> _PROBLEM TO SOLVE_
Using the forum thread on the partition error, give brief answers to these:
(a) What error message does "sudo parted /dev/sda print" return?
(b) How much unallocated space is reported at the beginning of the disk?
(c) Which two items did zelena create in the free space before Ubuntu was successfully installed?

(SELECTED EXTRACT begins)

That will print the list of partitions.

jadtech
April 28th, 2012, 08:32 PM
you dont by chance already have 4 primary partition set up ??

zelena
April 28th, 2012, 09:21 PM
sudo parted /dev/sda print
says only:
Error: Can't have a partition outside the disk!

When I start GPartEd, it says "Scanning all devices..." in the status bar, but it cannot finish the operation.
The Ubuntu installer shows active the "New partition table..."-button under /dev/sda. But I do not want to create NEW partition table. When I choose to exit the installer, it pops up a message that the installer has internal error or something like that.

The disk contains only one NTFS partition, and there are no other partitions now. There are only 90 Gb unallocated space at the beginning of the disk (this space appeared because another NTFS partition was deleted there).

darkod
April 28th, 2012, 09:29 PM
Well, there is your error. Somehow you ended up with a partition outside the disk.
You can fix that with fixparts:
http://www.rodsbooks.com/fixparts/

Run it from live mode. Download the .deb, right click it and install it. Then in terminal use it with:
sudo fixparts /dev/sda

I don't know what it will say exactly but it should offer to fix the partition outside the disk problem for you.

zelena
April 28th, 2012, 10:57 PM
Thank you for the suggestions.
The problem resolved. Though there was only one partition on the disk, due to long history it was logical, not primary. I changed the status of the partition to primary (in Windows). After that Ubuntu installer successfully found it. In the free space I created a new ext4 partition and a swap. Then Ubuntu was successfully installed.
I feel somewhat disappointed that Linux can't work properly with logical partitions. What can we do to fix this?

darkod
April 28th, 2012, 11:09 PM
Linux works much better with logical partitions than windows does. There is nothing to fix. The problem was that somehow the start/end sectors of the partition ended up outside the disk, probably this was done by some windows tool.

When you changed the partition I guess it recalculated the correct start/end sectors and rectified the error in the partition table. After that ubuntu could read the table correctly.

If you had run a tool showing the start/end sectors you would have seen yourself why does it say that it's outside of the disk.

Anyway, you have it sorted now. Please mark the thread as Solved in Thread Tools above the first post.

(SELECTED EXTRACT ends)
(PROVIDED RECORDS begins)

Relaxed point defects in Ti2ON2 (P1)

Each is one defect in a periodic cell, named by the atoms that it adds and removes. Nearby atoms may have rearranged, and its site needn't be the most stable one. Unless it was free, the lattice is the bulk crystal's, which may come from another functional.

One O vacancy (N32O15Ti32, charge +2), loosely relaxed in r2SCAN:
79
Lattice="-5.418 3.8463 -6.6824 5.4135 -3.8564 -6.685 -5.44 -7.7077 -0.0018" pbc="T T T"
O -3.207 -4.818 -12.257
Ti -5.198 -4.961 -11.88
N -4.667 -7.082 -11.779
N -1.917 -6.234 -10.487
N -1.827 0.013 -10.501
O -2.893 -2.372 -10.444
Ti -2.671 -4.395 -10.271
N 1.158 -2.073 -10.256
N -4.695 -4.255 -10.164
O -0.744 -3.896 -10.229
Ti 0.128 -0.374 -10.22
Ti -2.607 1.823 -10.046
N -4.441 -7.03 -8.956
O -1.974 -8.913 -8.918
O -4.656 -1.2 -8.876
Ti -2.619 -0.92 -8.911
Ti -2.425 -6.847 -8.652
N -6.881 -4.837 -8.729
N 1.248 -4.799 -8.717
Ti -7.737 -3.092 -8.658
Ti 0.369 -3.064 -8.649
O -0.733 -1.297 -8.518
N -2.852 -4.939 -8.38
N -0.437 -6.845 -8.317
Ti -4.936 -5.126 -8.343
N -3.105 0.83 -8.32
Ti -7.591 -0.254 -7.257
O -0.175 -9.536 -7.205
Ti -4.876 -7.976 -7.24
O -8.822 -3.999 -7.202
O -0.721 -3.977 -7.183
O -2.863 -1.939 -7.18
N 1.28 -2.254 -7.112
N -6.879 -2.212 -7.09
Ti -7.599 -5.68 -6.991
Ti 0.5 -5.667 -7.025
Ti -4.978 -1.799 -6.968
Ti -2.31 -9.48 -6.942
N -3.006 -7.597 -6.805
N -5.705 -6.254 -6.78
N 2.379 -6.258 -6.777
N 3.578 -3.864 -6.755
N -4.685 -3.77 -6.843
Ti -2.694 -3.855 -6.697
N -5.723 0.238 -6.72
N -2.961 0.738 -5.652
N -0.304 -6.954 -5.633
Ti -8.067 -2.938 -5.573
O -0.432 -0.916 -5.587
Ti 0.038 -2.9 -5.545
O -3.147 -5.337 -5.391
Ti -5.213 -4.967 -5.36
Ti 2.747 -4.957 -5.303
N -7.156 -4.653 -5.252
N 0.933 -4.639 -5.238
Ti -2.408 -1.117 -5.207
N -1.741 -9.093 -5.056
Ti -2.201 -7.131 -5.075
N -4.402 -1.407 -5.057
Ti -4.848 0.426 -5.064
N -1.855 -3.095 -5
Ti -2.318 1.588 -3.975
Ti 0.384 -6.164 -3.933
N -4.572 -3.755 -3.8
N 0.822 -2.362 -3.8
O -5.6 -6.202 -3.736
Ti -2.616 -4.301 -3.64
Ti 0.063 -0.504 -3.574
O -3.442 -7.728 -3.53
N -1.459 -5.967 -3.455
N -1.968 -0.383 -3.478
Ti -5.356 -2.006 -3.334
Ti -5.34 -4.754 -2.312
N -1.707 -3.2 -2.263
Ti 0.288 -2.969 -1.977
O -3.473 -5.167 -1.901
N -0.108 -1.063 -1.722
Ti -2.191 -1.287 -1.642
Ti -5.357 -7.491 -0.186

One N vacancy (N31O16Ti32, charge +3), loosely relaxed in r2SCAN:
79
Lattice="-5.418 3.8463 -6.6824 5.4135 -3.8564 -6.685 -5.44 -7.7077 -0.0018" pbc="T T T"
O -3.175 -4.799 -12.302
O -0.446 -1.498 -12.071
Ti -5.066 -5.222 -11.928
N -4.572 -6.979 -11.665
N -1.874 -6.221 -10.469
N -1.865 0.099 -10.494
O -2.834 -2.334 -10.372
Ti -4.935 -2.222 -10.439
Ti -2.653 -4.358 -10.267
N -4.684 -4.181 -10.277
Ti 0.096 -0.482 -10.304
O -0.725 -3.866 -10.233
N 1.264 -2.098 -10.127
Ti -2.611 1.805 -10.029
N -4.441 -7.054 -8.982
O -1.919 -8.888 -8.877
O -4.645 -1.214 -8.885
Ti -2.589 -0.909 -8.925
N -6.89 -4.823 -8.738
N 1.249 -4.789 -8.733
Ti -2.482 -6.837 -8.642
Ti -7.736 -3.085 -8.602
Ti 0.382 -3.014 -8.611
O -0.742 -1.303 -8.569
Ti -4.958 -5.133 -8.397
N -2.868 -4.922 -8.408
N -3.114 0.851 -8.323
N -0.412 -6.869 -8.147
Ti -4.871 -7.965 -7.252
Ti -7.554 -0.272 -7.295
Ti 0.569 -5.589 -7.162
O -8.84 -3.977 -7.179
O -0.722 -3.969 -7.202
O -2.883 -1.898 -7.158
O -0.141 -9.643 -7.141
N -6.86 -2.25 -7.104
N 1.272 -2.237 -7.071
Ti -7.607 -5.678 -6.992
Ti -2.252 -9.425 -6.934
N -4.684 -3.783 -6.865
Ti -4.953 -1.775 -6.889
N -3.041 -7.565 -6.793
N -5.72 -6.251 -6.797
N 2.422 -6.266 -6.814
N 3.446 -3.784 -6.827
N -5.695 0.112 -6.803
Ti -2.704 -3.859 -6.718
Ti -7.995 -2.944 -5.572
O -0.454 -0.929 -5.571
N -2.996 0.772 -5.632
Ti 0.056 -2.958 -5.528
O -3.181 -5.326 -5.412
Ti 2.877 -4.992 -5.369
Ti -5.225 -4.949 -5.384
N 0.859 -4.838 -5.24
N -7.15 -4.652 -5.241
Ti -2.461 -1.117 -5.239
N -1.63 -8.891 -5.081
Ti -4.895 0.592 -5.06
N -1.873 -3.098 -5.022
N -4.431 -1.381 -5.031
Ti -2.464 -7.151 -4.932
Ti -2.283 1.573 -3.947
N -4.59 -3.77 -3.758
N 0.827 -2.39 -3.814
O -5.611 -6.23 -3.72
Ti -2.628 -4.299 -3.678
N -1.45 -6.057 -3.614
Ti -0.019 -0.529 -3.613
O -3.52 -7.732 -3.524
N -1.979 -0.405 -3.488
Ti -5.359 -1.992 -3.369
N -1.697 -3.215 -2.313
Ti -5.319 -4.783 -2.249
Ti 0.272 -2.971 -1.96
O -3.438 -5.194 -1.922
Ti -2.202 -1.301 -1.682
N -0.145 -1.091 -1.687
Ti -0.017 -0.059 -0.027

One N vacancy (N31O16Ti32, charge +1), loosely relaxed in r2SCAN:
79
Lattice="-5.418 3.8463 -6.6824 5.4135 -3.8564 -6.685 -5.44 -7.7077 -0.0018" pbc="T T T"
O -3.177 -4.771 -12.275
O -0.423 -1.499 -12.093
Ti -5.19 -4.956 -11.895
N -4.597 -6.942 -11.697
Ti -4.871 -2.264 -10.618
N -1.909 -6.22 -10.486
N -1.846 0.07 -10.483
O -2.869 -2.38 -10.443
Ti -2.665 -4.388 -10.259
Ti 0.099 -0.446 -10.339
N -4.672 -4.25 -10.171
O -0.736 -3.876 -10.21
N 1.259 -2.126 -10.136
Ti -2.61 1.84 -10.043
N -4.44 -7.059 -8.979
O -4.692 -1.214 -8.959
O -1.94 -8.906 -8.909
Ti -2.622 -0.895 -8.941
N -6.881 -4.816 -8.722
N 1.238 -4.822 -8.711
Ti -2.454 -6.849 -8.643
Ti 0.377 -3.084 -8.641
O -0.753 -1.318 -8.564
Ti -7.824 -3.143 -8.534
Ti -4.934 -5.146 -8.354
N -2.844 -4.942 -8.367
N -0.418 -6.865 -8.283
N -3.113 0.831 -8.314
Ti -4.89 -7.989 -7.286
Ti -7.55 -0.283 -7.287
O -0.152 -9.613 -7.184
O -8.879 -4.002 -7.173
O -0.714 -3.994 -7.151
O -2.896 -1.919 -7.187
N -6.878 -2.242 -7.096
N 1.257 -2.232 -7.103
Ti -2.278 -9.488 -6.957
Ti -7.588 -5.691 -6.976
Ti 0.52 -5.667 -6.964
N 3.453 -3.784 -6.863
Ti -4.965 -1.781 -6.917
N -3.019 -7.585 -6.824
N -5.719 -6.265 -6.787
N 2.412 -6.27 -6.795
N -4.674 -3.8 -6.835
N -5.696 0.11 -6.822
Ti -2.702 -3.854 -6.695
Ti 0.08 -2.901 -5.553
O -0.443 -0.907 -5.58
N -2.999 0.771 -5.647
N -0.369 -6.858 -5.533
Ti -8.076 -2.897 -5.524
Ti 2.937 -4.962 -5.388
O -3.115 -5.348 -5.334
Ti -5.237 -4.964 -5.347
N -7.154 -4.651 -5.251
N 1.009 -4.628 -5.235
Ti -2.447 -1.124 -5.225
N -1.722 -9.104 -5.074
Ti -2.249 -7.162 -5.106
N -4.432 -1.373 -5.05
Ti -4.876 0.577 -5.082
N -1.87 -3.073 -5.019
Ti -2.294 1.571 -3.954
N -4.599 -3.751 -3.793
N 0.845 -2.323 -3.807
O -5.591 -6.209 -3.732
Ti -2.698 -4.251 -3.68
Ti 0.054 -0.489 -3.581
O -3.395 -7.675 -3.529
N -1.956 -0.392 -3.495
Ti -5.349 -1.991 -3.324
N -1.71 -3.201 -2.302
Ti -5.338 -4.76 -2.236
O -3.41 -5.209 -1.972
Ti 0.264 -2.968 -1.989
Ti -2.225 -1.311 -1.694
N -0.132 -1.078 -1.7
Ti -5.44 -7.702 -0.013

One Ti vacancy (N32O16Ti31, charge -4), loosely relaxed in r2SCAN:
79
Lattice="-5.418 3.8463 -6.6824 5.4135 -3.8564 -6.685 -5.44 -7.7077 -0.0018" pbc="T T T"
O -3.158 -4.79 -12.277
O -0.447 -1.497 -12.074
Ti -5.2 -4.995 -11.961
N -4.576 -6.972 -11.67
N -1.908 -6.238 -10.493
N -1.873 0.079 -10.476
O -2.879 -2.38 -10.418
Ti 0.098 -0.467 -10.325
Ti -2.676 -4.39 -10.227
N -4.683 -4.272 -10.184
O -0.74 -3.893 -10.21
N 1.246 -2.133 -10.156
Ti -8.059 -5.837 -10.003
N -4.479 -7.065 -8.978
O -2.076 -8.927 -8.898
O -4.63 -1.199 -8.923
Ti -2.632 -0.895 -8.945
Ti -2.35 -6.928 -8.678
N -6.886 -4.818 -8.708
N 1.282 -4.802 -8.708
Ti 0.393 -3.073 -8.651
Ti -7.771 -3.011 -8.641
O -0.765 -1.334 -8.58
Ti -4.931 -5.161 -8.355
N -2.872 -4.93 -8.383
N -0.543 -6.625 -8.264
N -3.111 0.85 -8.296
Ti -4.854 -7.958 -7.279
O -8.851 -3.982 -7.155
O -0.72 -3.967 -7.172
O -2.871 -1.912 -7.177
O -0.204 -9.678 -7.086
N -6.847 -2.255 -7.066
N 1.262 -2.23 -7.112
Ti -2.232 -9.465 -7.036
Ti -7.554 -5.662 -6.982
Ti 0.512 -5.643 -7.035
Ti -4.955 -1.767 -6.931
N -2.998 -7.59 -6.796
N -5.714 -6.258 -6.806
N 2.437 -6.276 -6.793
N -4.665 -3.785 -6.845
N 3.433 -3.787 -6.847
N -5.69 0.122 -6.823
Ti -2.727 -3.875 -6.694
N -0.284 -6.955 -5.65
Ti -8.077 -2.915 -5.554
O -0.457 -0.926 -5.604
N -2.974 0.786 -5.629
Ti 0.06 -2.92 -5.55
O -3.142 -5.356 -5.373
Ti 2.909 -4.961 -5.377
Ti -5.209 -4.921 -5.225
N -7.15 -4.635 -5.228
N 0.987 -4.636 -5.241
Ti -2.453 -1.129 -5.212
Ti -2.167 -7.151 -5.066
N -4.418 -1.344 -5.068
Ti -4.861 0.582 -5.083
N -1.72 -9.069 -5.02
N -1.872 -3.088 -5.011
O -5.621 -6.347 -3.972
Ti 0.422 -6.173 -3.977
Ti -7.658 -6.111 -3.93
N -4.52 -3.705 -3.867
N 0.829 -2.342 -3.804
Ti -2.718 -4.31 -3.609
Ti 0.034 -0.495 -3.589
O -3.444 -7.721 -3.505
N -1.421 -6.02 -3.467
N -1.966 -0.414 -3.479
Ti -5.356 -2.08 -3.299
N -1.703 -3.181 -2.315
Ti 0.254 -2.98 -1.962
O -3.325 -5.156 -1.88
Ti -2.204 -1.307 -1.659
N -0.122 -1.08 -1.68
Ti -2.193 -4.162 -0.632
Ti -5.417 -7.661 -0.019

One Ti vacancy (N32O16Ti31, charge -3, atomic moments summing to 0.7 μB), relaxed in r2SCAN:
79
Lattice="-5.418 3.8463 -6.6824 5.4135 -3.8564 -6.685 -5.44 -7.7077 -0.0018" pbc="T T T"
O -3.164 -4.787 -12.292
O -0.446 -1.507 -12.066
Ti -5.2 -4.996 -11.97
N -4.577 -6.97 -11.673
N -1.921 -6.226 -10.495
N -1.873 0.074 -10.476
O -2.884 -2.383 -10.416
Ti 0.096 -0.464 -10.325
Ti -2.695 -4.389 -10.23
N -4.688 -4.268 -10.187
O -0.743 -3.887 -10.203
N 1.241 -2.131 -10.152
Ti -8.058 -5.846 -10.014
N -4.479 -7.062 -8.976
O -2.083 -8.922 -8.897
O -4.631 -1.208 -8.911
Ti -2.634 -0.902 -8.94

(PROVIDED RECORDS ends)

> _EXPECTED ANSWER_
(a) "Error: Can't have a partition outside the disk!"
(b) 90 Gb
(c) A new ext4 partition and a swap